Climate change is the long-term alteration of temperature and typical weather patterns in a place. The climate of an area includes seasonal temperature and rainfall averages, and wind patterns. Different places have different climates. A desert, for example, is referred to as an arid climate because barely any water falls as rain or snow, during the year. Other types of climate include tropical climates, which are hot and humid, and temperate climates, which have warm summers and cooler winters. High temperatures and dryness are encouraged by atmospheric circulations in the subtropics. The absence of rain reduces the presence of vegetation and soil moisture. Warming can be mitigated in temperate regions, for example, by increased evaporation over land.
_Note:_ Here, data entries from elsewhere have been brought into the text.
DFT results

compound & symmetry & functional & result \\
\hline
PbTe & Cmcm & r²SCAN+rVV10 & C$_{44}$ 12.2 GPa; C$_{55}$ 57.4 GPa; C$_{66}$ -0.2 GPa \\
Th$_{2}$CrN$_{3}$ & Immm, orthorhombic & DFT (r2SCAN) & C$_{11}$ 305 GPa; C$_{12}$ 95.7 GPa; C$_{13}$ 124 GPa; C$_{22}$ 405 GPa; C$_{23}$ 127 GPa; C$_{33}$ 401 GPa \\
Ti$_{2}$AlO$_{5}$ & Cmcm, orthorhombic & r²SCAN+U & C$_{11}$ 382 GPa; C$_{12}$ 168 GPa; C$_{13}$ 128 GPa; C$_{22}$ 343 GPa; C$_{23}$ 117 GPa; C$_{33}$ 285 GPa \\
RuLa$_{3}$Ba & Pmmm, orthorhombic & DFT (r2SCAN) & C$_{11}$ 45.1 GPa; C$_{12}$ 19.1 GPa; C$_{13}$ 9.4 GPa; C$_{22}$ 51.4 GPa; C$_{23}$ 10.3 GPa; C$_{33}$ 25.4 GPa \\
Pd$_{2}$Ni$_{2}$Ti$_{3}$Sb$_{4}$ & Pm, monoclinic & DFT (r2SCAN) & C$_{44}$ 44.8 GPa; C$_{55}$ 45.7 GPa; C$_{66}$ 50.9 GPa; C$_{15}$ -2.0 GPa; C$_{25}$ -4.5 GPa; C$_{35}$ -2.5 GPa \\
InHf$_{2}$ & I4/mmm, tetragonal & DFT (r2SCAN) & C$_{11}$ 131 GPa; C$_{12}$ 116 GPa; C$_{13}$ 104 GPa; C$_{33}$ 126 GPa; C$_{44}$ 110 GPa; C$_{66}$ 74.8 GPa \\
CuPd$_{2}$ & I4/mmm, tetragonal & DFT (r2SCAN) & C$_{11}$ 270 GPa; C$_{12}$ 112 GPa; C$_{13}$ 160 GPa; C$_{33}$ 202 GPa; C$_{44}$ 88.9 GPa; C$_{66}$ 32.4 GPa \\
C4H9Br2NO2Pb2 & P-1 & r²SCAN+rVV10 & C$_{44}$ 9.9 GPa; C$_{55}$ 5.4 GPa; C$_{66}$ 5.7 GPa; C$_{14}$ -0.9 GPa; C$_{15}$ -4.8 GPa; C$_{16}$ 1.7 GPa \\
AuSbTe & C2/c, monoclinic & r²SCAN+rVV10 & C$_{46}$ -0.5 GPa \\
Y$_{4}$As$_{3}$S & I4/mmm, tetragonal & DFT (r2SCAN) & C$_{11}$ 204 GPa; C$_{12}$ 26.9 GPa; C$_{13}$ 27.1 GPa; C$_{33}$ 204 GPa; C$_{44}$ 46.1 GPa; C$_{66}$ 46.1 GPa \\
AgLaBaTe$_{3}$ & Cmcm, orthorhombic & r²SCAN+rVV10 & C$_{11}$ 74.2 GPa; C$_{12}$ 28.7 GPa; C$_{13}$ 18.1 GPa; C$_{22}$ 51.4 GPa; C$_{23}$ 24.0 GPa; C$_{33}$ 66.4 GPa \\
Au$_{3}$Sr$_{2}$P & Fmmm, orthorhombic & DFT (r2SCAN) & C$_{44}$ 21.1 GPa; C$_{55}$ 24.1 GPa; C$_{66}$ 23.9 GPa \\
SnCaSe$_{2}$ & P4/nmm, tetragonal & r²SCAN+rVV10 & C$_{11}$ 92.3 GPa; C$_{12}$ 46.6 GPa; C$_{13}$ 13.9 GPa; C$_{33}$ 127 GPa; C$_{44}$ 18.2 GPa; C$_{66}$ 57.3 GPa \\
C$_{32}$H$_{22}$Cd$_{2}$N$_{6}$O$_{14}$ & P-1, triclinic & r²SCAN+rVV10 & C$_{11}$ 32.9 GPa; C$_{12}$ 14.3 GPa; C$_{13}$ 10.2 GPa; C$_{22}$ 46.5 GPa; C$_{23}$ 11.0 GPa; C$_{33}$ 22.9 GPa \\
ThAgRbS$_{3}$ & Cmcm, orthorhombic & r²SCAN+rVV10 & C$_{44}$ 11.7 GPa; C$_{55}$ 27.2 GPa; C$_{66}$ 18.5 GPa \\
TiPbO$_{3}$ & P2$_{1}$/m, monoclinic & DFT (r2SCAN) & C$_{11}$ 117 GPa; C$_{12}$ 52.2 GPa; C$_{13}$ 21.9 GPa; C$_{22}$ 156 GPa; C$_{23}$ 39.6 GPa; C$_{33}$ 65.0 GPa \\
Rh$_{3}$RuSc$_{4}$ & Pmmm, orthorhombic & DFT (r2SCAN) & C$_{44}$ 89.1 GPa; C$_{55}$ 57.9 GPa; C$_{66}$ 58.1 GPa \\
bradaczekite (NaCu$_{4}$As$_{3}$O$_{12}$) & - & DFT (r2SCAN) & C$_{44}$ 20.1 GPa; C$_{55}$ 41.1 GPa; C$_{66}$ 51.8 GPa; C$_{15}$ 40.0 GPa; C$_{25}$ 18.0 GPa; C$_{35}$ 17.3 GPa \\
GaInZnTe$_{2}$Se$_{2}$ & P1, triclinic & r²SCAN+rVV10 & C$_{11}$ 52.4 GPa; C$_{12}$ 24.9 GPa; C$_{13}$ 31.6 GPa; C$_{22}$ 53.3 GPa; C$_{23}$ 30.6 GPa; C$_{33}$ 56.2 GPa \\
NiYSi & Pnma, orthorhombic & DFT (r2SCAN) & C$_{11}$ 189 GPa; C$_{12}$ 58.4 GPa; C$_{13}$ 79.0 GPa; C$_{22}$ 229 GPa; C$_{23}$ 97.6 GPa; C$_{33}$ 164 GPa \\
Ag$_{6}$Y$_{2}$Ca & P6/mmm, hexagonal & DFT (r2SCAN) & C$_{11}$ 115 GPa; C$_{12}$ 88.6 GPa; C$_{13}$ 38.7 GPa; C$_{33}$ 70.6 GPa; C$_{44}$ 19.1 GPa \\
Sc6SnP2S3 & C2/m & DFT (r2SCAN) & C$_{46}$ -12.4 GPa \\
Ge(TeO3)2 & P21/c & DFT (r2SCAN) & C$_{44}$ 40.5 GPa; C$_{55}$ 35.4 GPa; C$_{66}$ 22.8 GPa; C$_{15}$ 7.5 GPa; C$_{25}$ 2.6 GPa; C$_{35}$ 7.8 GPa \\
PdNb$_{2}$S$_{6}$ & C2/m, monoclinic & r²SCAN+rVV10 & C$_{46}$ -2.8 GPa \\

In the mostly cloudless Middle East, atmospheric mechanisms that temper climate change are weak and can even amplify the warming. Furthermore, evaporation from the sea causes high humidity, but rain does not fall, causing great discomfort, particularly in the Gulf region.

But environmental shifts are only part of the problem, and climate catastrophe in the region is hardly a preordained outcome. Nor, despite claims to the contrary, is climate change the main driving force in the region’s conflicts. The relationship between climate change and the Arab Spring revolutions and wars is hotly debated. However, there are clear and undeniable links between poor governance, environmental mismanagement, urbanisation, and urban unrest in communities that lack access to water, air conditioning, and other amenities. The prospect of what will happen in these cities as climate change worsens living conditions if governance standards remain unchanged is terrifying.

Scene 2: Weaponizing Scarcity

The discourses in the western media, policy circles and academia about the MENA region have found themselves revolving around the assumption that climate change is driving much of the conflict there. While it is true that environmental shifts affect the region in crucial ways, this emerging narrative mischaracterises the way politics and policy shape how vulnerable populations interact with their environment.

2.1. Syria

As the country spiralled into a civil war in 2011, many observers blamed the major drought which happened between 2006 and 2010 as a result of rising temperatures to be the reason behind the war. The drought led to widespread crop failure across the region which spurred mass migrations and discontent, hence making the uprisings a natural consequence. Contrary to this theory, others believe that it wasn’t just isolated natural events that led to migrations. After all, previous droughts had been severe too, but they still didn’t lead to violent protests. Struggling farmers and migrants only later joined the 2011 protests which were originally against political repression.

Politics, in a way, shaped the environmental challenges preceding the Syrian crisis. After Bashar al-Assad took power in 2000, the uneven transition from Baathism to what the regime dubbed “a social market economy” only turned the Syrian poor poorer. This set the scene for water woes in the region. In the 70s, the government decided to construct the Tabqa dam on the Euphrates River. This displaced thousands of residents, leaving the country vulnerable. Forty years later, the Islamic State (ISIS) capitalised on the lack of local control over water and energy to quickly take over the rural areas of Syria. The situation, therefore, only backs the argument that the environment cannot be isolated from other socioeconomic and political factors which contributed to the escalation of such unrest in Syria.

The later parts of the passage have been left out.